According to the text on choosing baudrate tolerances, what default tolerance was chosen for internal peripherals like ADCs?

Start of EXTRACT

This algorithm can be adapted to work with non-continuous ranges (as in 2ⁿ for the power-of-two prescaler) and also with fractional prescaler using binary scaling.

Choosing Tolerances

Although these algorithms will choose the divisor with the least baudrate error, we want to have some form of control over how much error is still acceptable.

We are only looking at relative error which is defined as:

A set of default tolerances should be chosen so that without any effort required from the programmer, they act as a useful guard against unreasonable baudrate errors. So, how much error is still acceptable?

For internal peripherals like ADCs, which usually have a power-of-two prescaler and can operate in a wide range of frequencies, we chose a ±10% default tolerance.

For synchronous protocols such as SPI and I²C, the master clocks the bus and the exact baudrate does not really matter. Of course, when operating the aforementioned SPI slave at 30 MHz you want to be reasonably certain that you aren’t clocking it at 35 MHz, which causes it to glitch. So for xpcc we chose a ±5% default tolerance.

However, asynchronous protocols simply do not allow for much tolerance. The relative baudrate error tolerance for UART with 8N1 configuration (8 databits, 1 startbit and 1 stopbit) as shown below is only ±5%. The sample point of the stop bit may only shift by at most ±t_Symbol /2 and with 10 bits to read, one t_Symbol equals one tenth of the symbol transmission time, hence a relative tolerance of ±5%. For example, the tolerance for 7-bit transfers (9 baudtimes) increases to ±5.56%.

End of EXTRACT
Start of DATA EXCERPTS

formula & symmetry & case & lab value & theory & result \\
\hline
orthorhombic Li2Na2HfTe4 & C222, No. 21 & - & - & r2SCAN & frequency of the lowest Γ-point optical mode (negative values denote imaginary frequencies) -33.37 cm-1; average ε_∞ 2.724; static refractive index n(0) averaged over directions 1.650 \\
tetragonal MgAu2O4 & I41/a, No. 88 & - & - & PBEsol & frequency of the lowest Γ-point optical mode (negative values denote imaginary frequencies) -58.93 cm-1; average ε_∞ 7.386; static refractive index n(0) averaged over directions 2.718 \\
2H-niobium diselenide & P63/mmc, No. 194 & - & - & r2SCAN+D3(BJ) & frequency of the lowest Γ-point optical mode (negative values denote imaginary frequencies) 18.92 cm-1 \\
tetragonal ordered In0.5Al0.5P & I-42d, No. 122 & -3% isotropic strain within the (001) plane & - & LDA & frequency of the lowest Γ-point optical mode (negative values denote imaginary frequencies) 76.72 cm-1 \\
tetragonal TaTiW3 & I4mm, No. 107 & - & - & PBEsol & frequency of the lowest Γ-point optical mode (negative values denote imaginary frequencies) 92.39 cm-1; phonon-limited basal-plane resistivity at room temperature 9.238 μΩ-cm; phonon-limited resistivity along the c axis at room temperature 16.36 μΩ-cm; λ 0.479; average distance an electron travels between collisions at room temperature 7.060 nm \\
trigonal LiNaAg2Se2 & P-3m1, No. 164 & - & - & PET-OMAD-S (machine-learned potential) & frequency of the lowest Γ-point optical mode (negative values denote imaginary frequencies) 35.77 cm-1 \\
B2 rhodium aluminide & - & +2% uniaxial deformation along [110] & - & r2SCAN & frequency of the lowest Γ-point optical mode (negative values denote imaginary frequencies) 265.9 cm-1 \\
ZrAgZn & P-6m2 & - & - & PBEsol & frequency of the lowest Γ-point optical mode (negative values denote imaginary frequencies) 83.35 cm-1 \\
monoclinic ordered Ga0.5Al0.5N & Cm, No. 8 & +2.25% uniaxial deformation along [100] & Ga0.5Al0.5N (alloy, P63mc): electronic permittivity 4.4 (film, in the basal plane, infrared ellipsometry) & r2SCAN & frequency of the lowest Γ-point optical mode (negative values denote imaginary frequencies) 158.6 cm-1; average ε_∞ 4.803; static refractive index n(0) averaged over directions 2.192 \\
cubic TiIrCoAl & F-43m, No. 216 & external pressure of 4 GPa & - & HSE06 & frequency of the lowest Γ-point optical mode (negative values denote imaginary frequencies) 196.2 cm-1 \\
tetragonal La3AuGa2 & P4/mmm, No. 123 & - & - & PBEsol & frequency of the lowest Γ-point optical mode (negative values denote imaginary frequencies) 52.40 cm-1 \\
trigonal Ta2Sn2S7Se & P3m1, No. 156 & - & - & rVV10 & frequency of the lowest Γ-point optical mode (negative values denote imaginary frequencies) 17.84 cm-1 \\
double perovskite strontium aluminum tantalate & Fm-3m, No. 225 & -2.4% uniaxial deformation along [001] & - & PBEsol & frequency of the lowest Γ-point optical mode (negative values denote imaginary frequencies) -75.32 cm-1 \\
orthorhombic ordered Zr0.5Ti0.5Si & Amm2, No. 38 & - & - & PBEsol & frequency of the lowest Γ-point optical mode (negative values denote imaginary frequencies) 176.3 cm-1; λ 0.147; average distance an electron travels between collisions at room temperature 17.21 nm \\
rhombohedral Ge3Pb6C & R3m, No. 160 & - & - & r2SCAN & frequency of the lowest Γ-point optical mode (negative values denote imaginary frequencies) 14.44 cm-1 \\
tetragonal LaCoSb2 & P4/nmm, No. 129 & - & - & PET-OMat-S (machine-learned potential) & frequency of the lowest Γ-point optical mode (negative values denote imaginary frequencies) 56.82 cm-1 \\
rhombohedral Ni2Ag3 & R-3m, No. 166 & - & - & MACE-MPA-0 (machine-learned potential) & frequency of the lowest Γ-point optical mode (negative values denote imaginary frequencies) 46.09 cm-1 \\
monoclinic NiTi & P21/m, No. 11 & -1% uniaxial deformation along [100] & - & r2SCAN & frequency of the lowest Γ-point optical mode (negative values denote imaginary frequencies) 155.8 cm-1 \\
orthorhombic RhAsS & Pca21, No. 29 & - & - & r2SCAN & frequency of the lowest Γ-point optical mode (negative values denote imaginary frequencies) 145.8 cm-1; lattice thermal conductivity (κ_xx + κ_yy + κ_zz)/3 at room temperature 28.37 W/mK; lattice thermal conductivity (κ_xx + κ_yy + κ_zz)/3 at room temperature with one isotope per element 28.45 W/mK \\
rhombohedral YZnAsO & R-3m, No. 166 & - & - & MACE-MPA-0 (machine-learned potential) & frequency of the lowest Γ-point optical mode (negative values denote imaginary frequencies) 72.79 cm-1 \\
tetragonal indium bismuthide & P4/nmm, No. 129 & (001) in-plane biaxial strain of +2.4%, no out-of-plane cell relaxation & - & rev-vdW-DF2 & frequency of the lowest Γ-point optical mode (negative values denote imaginary frequencies) 36.75 cm-1 \\
orthorhombic Sn3HgS4 & Cmmm, No. 65 & - & - & PBEsol & frequency of the lowest Γ-point optical mode (negative values denote imaginary frequencies) 40.52 cm-1 \\
monoclinic ordered ZnS0.6Te0.4 & C2, No. 5 & +3% uniaxial deformation along [010] & - & PBEsol & frequency of the lowest Γ-point optical mode (negative values denote imaginary frequencies) 72.57 cm-1 \\
L10 TaIr & - & - & - & HSEsol & frequency of the lowest Γ-point optical mode (negative values denote imaginary frequencies) 130.2 cm-1 \\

End of DATA EXCERPTS

PROBLEM SOLUTION —
±10%